[Web-SIG] My original template API proposal

Phillip J. Eby pje at telecommunity.com
Sun Feb 5 23:19:36 CET 2006


At 02:46 PM 2/5/2006 -0600, Ian Bicking wrote:
>Ian Bicking wrote:
> >       def render(template_instance, vars, format="html", fragment=False):
>
>Here I can magically turn this into a WEB templating spec:
>
>def render(template_instance, vars, format="html", fragment=False,
>wsgi_environ=None, set_header_callback=None)
>
>wsgi_environ is the environ dictionary if this is being called in a WSGI
>context.  set_header_callback can be called like
>set_header_callback(header_name, header_value) to write such a header to
>the response.  Frameworks may or may not allow for setting headers.  If
>they don't allow for it, they shouldn't provide that callback (thus
>headers will not be mysteriously thrown away -- instead they will be
>rejected immediately).  [Should set_header_callback('Status', '404 Not
>Found') be used, or a separate callback, or...?]
>
>This follows what all "server pages" templates I know of do.  That is,
>they do not have special syntax related to any metadata (i.e., headers)
>or even any special syntax related to web requests.  Instead the web
>request is represented through some set of variables available in the
>template.

Yes, but different template systems offer different APIs based on it; the 
idea of using WSGI here was to make it possible for them to offer their 
*own*, native APIs under this spec, not to force the use of the host 
framework's API.

The only thing that's missing from your proposal is streaming control or 
large file support.  I'll agree that it's an edge use case, but it seems to 
me just as easy to just offer a plain WSGI interface and not have to 
document a bunch of differences and limitations.  OTOH, if this is what it 
takes to get consensus, so be it.

The additional advantage to using plain ol' WSGI as the calling interface, 
however, is that it also lets you embed *anything* as a template, including 
whole applications if they provide a "template engine" whose syntax is 
actually the application's configuration.

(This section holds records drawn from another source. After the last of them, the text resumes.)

A neutral O vacancy (next to 3 Si) in MgSiO3 (C2/m) (30-atom cell) was studied in HSE06@PBE, where its theoretical widest band gap in the vicinity of the Fermi level equals 4.215 eV and its theoretical HOMO-LUMO energy gap ΔE<sub>HL</sub> equals 4.215 eV. Experiment gives undoped MgSiO3 (enstatite, Pbca) a band gap of 8.8 eV (300 K, normal-incidence specular reflectance).
Within LDA, the point defect Bi<sub>Hf</sub> in HfZr<sub>2</sub>TiO<sub>8</sub> (#82) (1/4 substitution) is found to have a theoretical widest band gap in the vicinity of the Fermi level of 2.285 eV and a theoretical HOMO-LUMO energy gap ΔE<sub>HL</sub> of 0.140 eV.
Within PBE0@PBE, the neutral point defect O<sub>i</sub> in Li<sub>16</sub>Nb<sub>2</sub>N<sub>8</sub>O (#148) (27-site supercell) is found to have a theoretical widest band gap in the vicinity of the Fermi level of 4.792 eV and a theoretical HOMO-LUMO energy gap ΔE<sub>HL</sub> of 4.792 eV.
The point defect Ge<sub>Al</sub> (site 2 of 3) in GaAl<sub>3</sub>O<sub>6</sub> (#146) (1/12 substitution) was studied in HSE06, where its theoretical widest band gap in the vicinity of the Fermi level equals 3.725 eV, its theoretical HOMO-LUMO energy gap ΔE<sub>HL</sub> equals 1.172 eV, its total magnetic moment per cell equals 0.988 Bohr magnetons and its maximum spin magnetic moment on a single atom equals 0.363 Bohr magnetons. Experimentally, GaAl3O6 (alloy, R-3c) has a band gap of 7.88 eV (film, XPS energy-loss onset).
Within HSE06, I substituting for Te (site 2 of 4) in Cd5STe4 (Cm) (1 in 12) is found to have a theoretical widest band gap in the vicinity of the Fermi level of 1.077 eV and a theoretical HOMO-LUMO energy gap ΔE<sub>HL</sub> of 0.000 eV.
Al substituting for Mg in Mg4SnSiO8 (F-43m) (1 in 8) was studied in r2SCAN, where its theoretical widest band gap in the vicinity of the Fermi level equals 3.496 eV and its theoretical HOMO-LUMO energy gap ΔE<sub>HL</sub> equals 0.000 eV.
Within PBE0@PBE, the point defect Ge<sub>Si</sub> in β-YPS (1/6 substitution) is found to have a theoretical widest band gap in the vicinity of the Fermi level of 7.355 eV and a theoretical HOMO-LUMO energy gap ΔE<sub>HL</sub> of 7.355 eV.
Within LDA, ScInN<sub>2</sub> (#166) ((0001) biaxial strain ε = +1.2% (a {111} plane of the underlying cubic structure)) is found to have a theoretical widest band gap in the vicinity of the Fermi level of 1.882 eV and a theoretical HOMO-LUMO energy gap ΔE<sub>HL</sub> of 1.882 eV.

Anyway, the only differences I'm aware of between what you're proposing and 
what I'm proposing are:

1. Syntax sugar (each proposal sweetens different use cases)
2. Feature restrictions (yours takes away streaming)
3. What's optional (you consider WSGI optional, I want strings to be optional)

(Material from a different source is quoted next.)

Computed values

Formula	Symmetry	System	Functional	Remark	Thermopower at 900 K for a doping level of 1e+18 cm⁻³ [uV/K]	Thermopower at 900 K for a doping level of 1e+19 cm⁻³ [uV/K]	Thermopower at 900 K for a doping level of 1e+20 cm⁻³ [uV/K]	Thermopower at 900 K for a doping level of 1e+21 cm⁻³ [uV/K]
GaGeTe	R-3m	conduction electrons	r2SCAN + SOC	The undoped crystal's own electrons and holes change the coefficient by 10 μV/K or more up to 10¹⁸ per cm³ at 600 K and up to 10¹⁹ at 900 K, and the second set's often at heavier doping and lower temperature too. Those values hang on the gap, and on giving electrons and holes the same relaxation time. r2SCAN usually makes a gap too narrow. HSE06 gives these bands a gap of 0.80 eV	-182	-378	-227	-66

At the LAK on r2SCAN geometries level, a Ga atom (bonded to 4 O at 1.80 to 1.92 Å) in glassy InGaZnO₄ (defect-free, quenched sample 4) (remark: such values missed their lab check; a learned potential made the glass) shows a quadrupole coupling C_Q of ⁷¹Ga of 22.3 MHz.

It would be better, I think, to address further discussion to addressing 
the actual points of difference.

Regarding #2, I'm willing to compromise to get consensus.  Regarding #3, 
I'd be willing to compromise by making *both* optional, with clearly 
defined variations of the spec so that plugins and frameworks that support 
each are clearly distinguishable.  This would also mean that we'd both be 
able to get the syntaxes we want under #1.